As much as it pains me, I'll sort of agree with Tom on this. On all but one of my bikes I have ground off the tabs on the fork ends. The only fork I did not grind off is a carbon fork with an aero blade so the fork end is about 2 inches long. Can't grind that much metal off. All my carbon forks have aluminum dropouts, not carbon dropouts. So grinding is safe.


Even on carbon dropouts I grind off the laywer lips. On my CF bikes it is just a little carbon blob. Grinding, actually filling, off that little blob doesn't compromize the strength of your fork. It is as save as shorten your CF steerer tube or MTB handlebar. There is no load on that part.

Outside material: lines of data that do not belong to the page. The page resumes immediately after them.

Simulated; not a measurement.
{"formula": "Ga3Al", "space_group": "Imm2", "property": "Bader charges", "method": {"name": "r²SCAN, with Bader's analysis of the density", "program": "our DFT code", "known_error": "In our tests on over 100 crystals, our DFT code's and VASP's mean charges of an element differed by 0.01 e in the median, and by about 0.3 e at most, in perchlorates, where our DFT code's match a calculation with all the electrons."}, "notes": ["Sites are numbered by element in the order of the structure's list, and are given only where an element's atoms differ by 0.05 e or more.", "A Bader charge is not an oxidation state: in a salt it's usually smaller, and in an alloy it also counts how the atoms share the space.", "Our own script averages the atoms' charges, and gives any maximum of the density on a bond between two like atoms of a non-metal or metalloid to those atoms.", "Electrons between the atoms, as in an electride, count as an atom's unless the density has a maximum there."], "values": {"mean_charges_e": {"Ga": -0.2, "Al": 0.61}, "charges_of_unlike_sites_e": {"Ga1": -0.28, "Ga2": -0.16}, "mean_basin_volumes_Å3": {"Ga": 18.4, "Al": 14.2}}, "structure": {"cell": {"a": 2.848, "b": 9.87, "c": 4.936}, "sites": [["Ga", "2a", 0, 0, 0], ["Ga", "4d", 0, 0.2355, 0.3429], ["Al", "2b", 0, 0.5, 0.0179]], "relaxed_in": "r²SCAN", "starting_structure": "a calculated one from the Alexandria database"}, "ground_state": {"method": "r²SCAN", "program": "our DFT code", "energy_above_hull_meV_per_atom": 144, "magnetic_order": "none"}, "notes_on_the_results": {"notes": ["The remaining notes are on the crystal's structure and ground state.", "Another structure of this formula, one from the Materials Project in space group I4/mmm, lies 16 meV per atom below the crystal."]}, "run_times": {"this_property": ["Our DFT code, r²SCAN single point with Bader charges (4 atoms, 3,072 k-points): 68 s on 4 vCPUs (Intel Xeon)."]}}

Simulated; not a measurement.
{"formula": "Rb2AgF6", "space_group": "C2/m", "property": "effective masses", "method": {"name": "r²SCAN without spin–orbit coupling or phonons, as the bare bands' conductivity masses, averaged over each edge's carriers at 300 K", "program": "The DFT code and BoltzTraP2 26.3.1"}, "notes": ["A carrier's mass is the harmonic mean over directions.", "The distance to the next band is the least at one k-point, among the states within 0.1 eV of the edge.", "The moments are held in their order, which a real crystal may have lost at 300 K. Another order, even of nearly the same energy, can halve or double a heavy mass.", "Values are capped at 50 mₑ. A heavier mass is only rough, and the interpolation's noise can make it far too light.", "The remaining notes are on the crystal's structure and ground state.", "r²SCAN can choose the wrong magnetic order, or give one to a crystal that really has none."], "caution": "Some of these results are doubtful; see the notes after them.", "structure": {"cell": {"a": 10.555, "b": 5.853, "c": 4.801, "beta": 90.04}, "sites": [["Rb", "4i", 0.3285, 0, 0.7148], ["Ag", "2a", 0, 0, 0], ["F", "4i", 0.1721, 0, 0.2212], ["F", "8j", 0.0737, 0.2379, 0.7748]], "relaxed_in": "r²SCAN", "starting_structure": "a calculated one from the Alexandria database"}, "values": {"electron_mass_mₑ": 6.7, "electron_masses_by_direction_mₑ": {"along b": 2.6, "along a": 14, "along c": "over 50"}, "electron_density_of_states_mass_mₑ": 9.8, "effective_density_of_conduction_states_at_300_K_per_cm3": 7.7e+20, "distance_to_the_next_conduction_band_of_its_spin_eV": 0.31, "hole_mass_mₑ": 47, "hole_masses_by_direction_mₑ": {"along b": 18, "at 6° from the normal to the bc plane": "over 50", "at 6° from c": "over 50"}, "hole_density_of_states_mass_mₑ": 19, "effective_density_of_valence_states_at_300_K_per_cm3": 2e+21, "distance_to_the_next_valence_band_of_its_spin_eV": 0.95}, "ground_state": {"method": "r²SCAN", "program": "dft", "energy_above_hull_meV_per_atom": 0, "magnetic_order": "antiferromagnetic"}, "notes_on_the_results": {"notes": ["Electrons: 2.64 mₑ along b, 14.5 along a and 340 along c, with a harmonic mean of 6.65. Their density-of-states mass, with all bands and valleys, is 9.78 mₑ. At the edge's own wavevector, the next band of its spin lies 0.35 eV higher. Among the states within 0.1 eV of the edge, that vertical distance falls to about 0.31 eV.", "Holes: 17.9 mₑ along b, 190 at 6° from the normal to the bc plane and 450 at 6° from c, with a harmonic mean of 47.5. Their density-of-states mass, with all bands and valleys, is 18.6 mₑ. At the edge's own wavevector, the next band of its spin lies 1.01 eV lower. Among the states within 0.1 eV of the edge, that vertical distance falls to about 0.95 eV.", "The gap of these bands, 0.69 eV, is well under HSE06's, 2.17, so their edges may be other states than the real ones, or have other shapes.", "The magnetic cell is twice as large as the crystal's primitive cell. That folds the bands, so the next band can be the same one, brought from another wavevector.", "The remaining notes are on the crystal's structure and ground state.", "Without a U, the gap in r²SCAN of a compound with moments on an open d shell can be several times too narrow."], "on_the_method": {"known_error": "We have no test on magnets or on bands as narrow as its electrons' and holes', whose masses depend strongly on the functional, and whose real carriers often hop as small polarons."}}, "run_times": {"this_property": ["r²SCAN single point with band energies, 5 runs (18 atoms, 128 k-points, spin-polarised): from 16 s (bands at 1 k-point) to 56 s (bands at 320 k-points) on 16 vCPUs (Intel Xeon), summing to 3.1 min.", "BoltzTraP2, band interpolation and Boltzmann transport (18 atoms, 8 bands, 286 irreducible k-points): 9 s on 4 vCPUs (AMD EPYC).", "Together these used 50 vCPU-minutes."]}}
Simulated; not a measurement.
{"formula": "KVBr4", "space_group": "P-1", "property": "magnetic ground state among collinear orders", "method": {"name": "r²SCAN+U+rVV10 (U = 1 eV on V)", "program": "dft", "known_error": "On oxides and halides with a U in our tests, it told rightly whether a magnet has a net moment or is an antiferromagnet in 158 of 184, missed measured ordered moments by 0.3 μB on average, and gave an order to 10 of 11 that really have none. Its competing phases and elements may have used any of our builds. Put on one zero, their energies agreed within 0.13 meV per atom in nine of ten, but about one magnetic run in fifty ended in another state."}, "notes": ["The moments are spins alone, and a site's is that within a sphere whose radius is about 0.4 of its atom's shortest bond.", "A label such as Br1 counts that element's sites, in the structure's order.", "In our tests on five chlorides and bromides, the gap in r²SCAN with a U was up to 1.5 eV too narrow.", "With a U, an order of the d orbitals can distort a crystal far more than it really does."], "caution": "Some of these results are doubtful; see the notes after them.", "values": {"magnetic_order": "ferromagnetic", "kind_of_order_is_decided_in_this_method": false, "net_moment_μB_per_formula_unit": 2.0, "magnetisation_T": 0.13, "site_moments_μB": {"V": 1.88, "Br1": -0.03, "Br2": -0.03}, "list_of_orders": [{"order": "spins opposed in none of the V–V pairs at 3.88 Å, none at 6.35 Å and all at 8.03 Å", "energy_meV_per_magnetic_atom": -0.1}, {"order": "spins opposed in none of the V–V pairs at 3.88 Å, none at 6.35 Å and half at 8.03 Å", "energy_meV_per_magnetic_atom": 0.0}, {"order": "parallel spins", "energy_meV_per_magnetic_atom": 0}, {"order": "spins opposed in none of the V–V pairs at 3.88 Å, half at 6.35 Å and none at 8.03 Å", "energy_meV_per_magnetic_atom": 0.2}, {"order": "spins opposed in all of the V–V pairs at 3.88 Å, none at 6.35 Å and all at 8.03 Å", "energy_meV_per_magnetic_atom": 16.9}]}, "structure": {"cell": {"a": 3.877, "b": 6.351, "c": 8.033, "alpha": 107.75, "beta": 90.2, "gamma": 106.91}, "sites": [["K", "1a", 0, 0, 0], ["V", "1f", 0.5, 0, 0.5], ["Br", "2i", 0.1221, 0.2369, 0.4234], ["Br", "2i", 0.3665, 0.7245, 0.192]], "relaxed_in": "r²SCAN+U+rVV10 (U = 1 eV on V)", "starting_structure": "a calculated one from the Alexandria database"}, "ground_state": {"method": "r²SCAN+U+rVV10", "program": "dft", "energy_above_hull_meV_per_atom": 51}, "notes_on_the_results": {"notes": ["By their coarse meshes of k-points, the list's energies can be several meV off.", "The crystal's relaxation began in space group C2/m with 6 atoms in the primitive cell, and didn't keep that symmetry.", "The magnetic order is undecided, since the lowest states are too close to rank with confidence. One of them has opposed spins and no net moment, and the values are for another.", "No state is clearly lower than this one, of those found from 17 collinear starts. The list's distances and energies, per V, are from rougher runs with fewer k-points, on the structure relaxed from parallel spins. With the full k-points, and relaxed only where that promised a gain, the best other state lies 0.1 meV per V lower. That is so slight that parallel spins are shown by convention. The gap depends on the order: in r²SCAN+U+rVV10 and on the same k-points, another state, with opposed spins and no net moment, has a gap that is 0.08 eV wider. The list leaves out further states, from +0.2 up.", "The electrons with a U may settle in several states, and this is the lowest that a search found in this cell. The orbitals with a U have less symmetry than the starting structure, and the atoms were free to follow."]}}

Which brings up an irritation. With no fork tabs, you do not have to unscrew the dropout nut. Just flip the lever and the wheel falls out and goes back in perfectly. But sometimes when getting rides from friends, they will take the front wheel off my bike to put it on a rack. And when they take the front wheel off, the very first thing they do is start unscrewing the quick release nut. Which messes up my quick release width and I have to then readjust the dang thing when putting the wheel back on. Most bicyclists have been made stupid and dumb from this dumb fork tab feature. They no longer know how to correctly remove a front wheel on a bicycle.


+1 Laywer lips is an incredible stupid safety feature. Every time you take out your frontwheel creates a safety hazard.

Lou


Lawyer Lips almost defeat the purpose of having a quick release.